While the LS10000 does upscale and offer processing at 4K, ultimately, it must downscale back to the panels which are 1080p. 4K processing, but not true 4K. That’s cool though, considering that in the US, the lowest cost true 4K projector is $14,999, Sony’s VPL-VW600ES. While perceived sharpness is excellent, it still can’t do detail as finely as a true 4K solution. Still, one could say the picture’s sharpness gets closer to true 4K, than it is to un-enhanced 1080p!

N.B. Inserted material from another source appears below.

With r2SCAN+rVV10, we obtain for wurtzite AlN with Ti on 8.33% of the cation sites and C on 8.33% of the anion sites (stress-free, one quasi-random Al44Ti4C4N44 cell) a volume per cation of 21.21 Å³, a c/a ratio of 1.586 and a ⟨u⟩ of 0.3843.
Simulation summary

monoclinic TaPuO₆ (C2/m) / r2SCAN+U / field gradient Vzz (Ta): -1.43 ×10²¹ V/m² / field gradient's asymmetry (Ta): 0.39 / quadrupole coupling size (Ta): 109 MHz / highest NQR line (Ta): 23.0 MHz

So, who’s the competition? Rumor has it Sony’s replacing their 3 year old VW95ES, which started close to $10K, and ends its life at $5999 (lamp based). The most obvious competitors though are the two top of the line JVC’s, listing for $7999 and $11,999 (same basic projector, the expensive one gets hand selected components). These two JVC’s use pixel shifting (JVC calls theirs “e-shift3”. Pixel shifting is what this Epson is doing, when projector in “Super-Resolution 4K.” I don’t have enough details but per Epson, the two brands are doing something similar, but Epson says there are some definite differences as well. Certainly, Runco and perhaps SIM2 offer projectors that compete price wise, but those are much higher end brands, their projectors in the under $15,000 range are relatively basic projectors, so won’t be sporting any sort of 4K processing, etc.
Now that I think about it, projectors are getting scarce in the over $5000 price range, and under $20,000, so it’s good Epson’s jumping in with new projectors to heat up the competition.